I am trying to make one of those animation videos where an apparently heavy object is falling on a fragile object. But rather that heavy or rigid object turns out to break or be fluid.

So I made a hammer's head, and a glass. I turned the hammer [head] to fluid and kept it on a height. So when I bake the fluid, on the first frame only it's shape is distorted and it starts looking that its actually fluid. I want it to keep its original shape and act as fluid at the same time.

Preview In this image, the glass is kept aside because I wanted to run a try first.


2 Answers 2


One way to do this:

fluid hammer animation

You will need two hammer head objects. One of them is simulated as fluid, one of them is not. I will call these the "hammer fluid" and "hammer static" objects for short.

Your "hammer fluid" object should be located in the position where you want the fluid simulation to start (i.e., the first frame where the hammer head touches an object / the floor). For convenience let's call this Frame 100. Using keyframes, the viewport and render visibility of the hammer fluid object should be set to OFF from frames 1-99, then ON starting at frame 100. Once you have added the object to your fluid sim (as type "Fluid"), you will want to give it an "Initial Velocity" that is appropriate to whatever the hammer head was doing at the moment (e.g. falling straight down, moving side to side, etc.).

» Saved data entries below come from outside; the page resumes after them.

Relaxed point defects in BaTi5O11 (P21/c)

Each is one defect in a periodic cell, named by the atoms that it adds and removes. Nearby atoms may have rearranged, and its site needn't be the most stable one. Unless it was free, the lattice is the bulk crystal's, which may come from another functional.

One O vacancy (Ba8O87Ti40, charge +2), loosely relaxed in r2SCAN:
135
Lattice="-6.4271 0 7.5809 -8.662 0 -7.5859 0 -14.092 0" pbc="T T T"
Ti -9.477 -2.281 -6.39
O -8.162 -0.99 -6.274
Ti -8.354 -9.277 -6.173
Ba -9.913 -12.916 -5.877
O -7.857 -5.797 -5.874
O -10.691 -1.472 -5.014
O -9.299 -10.402 -4.842
O -9.067 -3.436 -4.764
O -7.456 -12.905 -4.653
O -7.53 -8.532 -4.508
O -5.909 -1.111 -4.415
Ti -7.563 -4.631 -4.338
Ti -6.069 -11.913 -3.972
O -6.024 -5.83 -4.008
O -4.452 -10.644 -3.818
O -11.793 -3.497 -3.758
O -4.281 -3.441 -3.738
O -10.171 -8.306 -3.61
Ti -10.011 -2.365 -3.424
Ti -8.62 -9.572 -3.259
O -10.268 -12.932 -3.224
O -8.656 -5.702 -3.136
O -8.703 -1.112 -3.054
O -7.114 -10.744 -2.84
O -6.933 -3.685 -2.827
Ti -12.692 -4.773 -2.6
Ti -5.16 -4.743 -2.62
O -5.472 -12.759 -2.521
O -11.374 -6.043 -2.511
O -3.832 -6 -2.533
Ti -11.293 -11.657 -2.437
Ti -3.663 -11.636 -2.272
Ba -5.601 -8.189 -2.07
Ti -9.771 -6.935 -2.057
O -11.059 -1.293 -2.099
O -3.524 -1.267 -2.058
O -9.811 -10.493 -1.972
Ba -13.125 -8.202 -2.022
Ti -9.554 -14.047 -1.885
O -2.266 -10.438 -1.943
O -9.611 -3.434 -1.851
O -8.344 -8.381 -1.754
Ti -2.045 -13.987 -1.75
Ba -6.284 -1.229 -1.721
Ti -8.141 -4.6 -1.457
O -8.009 -13.119 -1.335
O -13.913 -5.585 -1.22
O -6.361 -5.587 -1.229
Ti -6.746 -11.83 -1.089
O -12.437 -10.742 -0.979
O -4.976 -10.747 -0.979
O -12.267 -3.641 -0.954
O -4.731 -3.628 -0.956
O -10.698 -8.118 -0.825
O -3.219 -8.072 -0.838
O -10.695 -12.802 -0.724
O -3.207 -12.686 -0.652
O -9.118 -5.914 -0.642
O -1.604 -5.858 -0.63
Ti -3.224 -2.454 -0.545
Ti -10.787 -2.422 -0.529
Ti -9.478 -9.345 -0.4
Ti -2.011 -9.284 -0.45
O -9.208 -1.254 -0.244
O -1.681 -1.216 -0.198
O -7.657 -10.582 -0.016
O -0.02 -10.502 0.019
O -15.009 -3.557 0.05
O -7.48 -3.583 0.041
O -5.857 -12.865 0.237
O -13.361 -12.8 0.232
Ti -11.683 -11.82 0.366
Ti -13.198 -4.749 0.381
Ti -5.677 -4.742 0.365
Ti -4.312 -11.617 0.574
O -13.433 -8.306 0.625
O -5.984 -8.221 0.611
O -4.316 -1.367 0.683
O -11.859 -1.341 0.665
O -11.937 -6.005 0.782
O -4.419 -5.988 0.788
O -10.442 -10.441 0.961
O -2.837 -10.396 0.952
O -10.146 -3.361 0.981
O -2.578 -3.371 0.969
O -8.745 -8.532 1.206
O -1.253 -8.363 1.182
Ti -8.365 -2.295 1.176
O -7.035 -1.035 1.296
Ti -6.981 -9.498 1.433
O -6.758 -5.753 1.721
Ba -8.758 -12.964 1.789
Ti -13.035 -0.086 1.789
Ti -5.437 -0.146 1.768
O -5.507 -10.685 1.853
O -12.818 -3.638 1.946
O -5.27 -3.635 1.946
Ti -12.798 -7.186 1.978
Ti -5.329 -7.128 1.991
Ba -9.499 -5.88 2.021
O -4.016 -12.793 2.084
O -11.553 -12.686 2.063
Ba -2.001 -5.825 2.055
Ti -3.788 -2.452 2.338
Ti -11.355 -2.434 2.339
O -11.245 -8.084 2.514
O -3.745 -8.042 2.519
Ti -9.932 -9.363 2.609
Ti -2.471 -9.305 2.645
O -9.579 -1.444 2.563
O -8.179 -10.428 2.833
O -7.948 -3.399 2.84
O -6.373 -13.06 3.012
O -6.453 -8.414 3.11
O -4.786 -1.172 3.177
Ti -6.437 -4.561 3.254
Ti -5.156 -11.826 3.419
O -4.913 -5.803 3.584
O -3.309 -10.594 3.743
O -9.066 -8.279 3.987
Ti -8.882 -2.27 4.165
Ti -7.495 -9.439 4.295
O -9.15 -12.917 4.437
O -7.537 -5.664 4.464
O -7.607 -1.045 4.596
O -6.031 -10.669 4.773
O -5.799 -3.658 4.774
O -4.38 -12.629 5.007
Ti -8.662 -6.858 5.517
O -8.484 -3.39 5.737
Ba -5.158 -1.148 5.833
O -7.254 -8.314 5.877
Ti -7.004 -4.57 6.149
O -6.895 -13.042 6.318
Ti -5.589 -11.75 6.418

One Ba vacancy (Ba7O88Ti40, charge -2), loosely relaxed in r2SCAN:
135
Lattice="-6.4271 0 7.5809 -8.662 0 -7.5859 0 -14.092 0" pbc="T T T"
O -8.632 -3.568 -7.533
Ti -9.528 -2.192 -6.396
O -8.117 -1.078 -6.349
Ti -8.084 -9.552 -6.151
O -7.885 -5.768 -5.859
O -6.593 -10.684 -5.759
Ti -6.676 -0.055 -5.798
Ti -6.448 -7.182 -5.564
O -10.724 -1.503 -5.008
O -9.281 -10.378 -4.775
O -9.067 -3.409 -4.743
O -7.467 -13.022 -4.563
O -7.529 -8.419 -4.461
O -5.943 -1.153 -4.424
Ti -7.589 -4.58 -4.336
Ti -6.213 -11.785 -4.194
O -6.036 -5.816 -3.999
O -4.293 -3.481 -3.759
O -11.83 -3.509 -3.746
O -10.165 -8.252 -3.59
Ti -9.991 -2.288 -3.404
Ti -8.624 -9.505 -3.263
O -10.262 -12.918 -3.179
O -8.665 -5.674 -3.124
O -8.712 -1.088 -2.988
O -7.12 -10.671 -2.832
O -6.936 -3.671 -2.814
O -5.489 -12.633 -2.59
Ti -12.709 -4.776 -2.6
Ti -5.165 -4.765 -2.622
O -11.39 -6.039 -2.487
O -3.841 -6.03 -2.512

Your "hammer static" object should be visible from frames 1-99, then invisible starting at frame 100, again using keyframes.

From the viewer's perspective, the object will seamlessly transition from the static object to the dynamic object on frame 100.

In terms of the fluid domain, obviously it should be given the fluid material. It should also be invisible from frames 1-99, visible starting on frame 100. You would give the simulation an "offset" (Physics tab, Fluid section, under Time) equal to the transition frame times -1. So in this case the "offset" would be -100.

Quick tip: you won't be able to bake your fluid sim unless you're on a frame where the fluid domain object is visible!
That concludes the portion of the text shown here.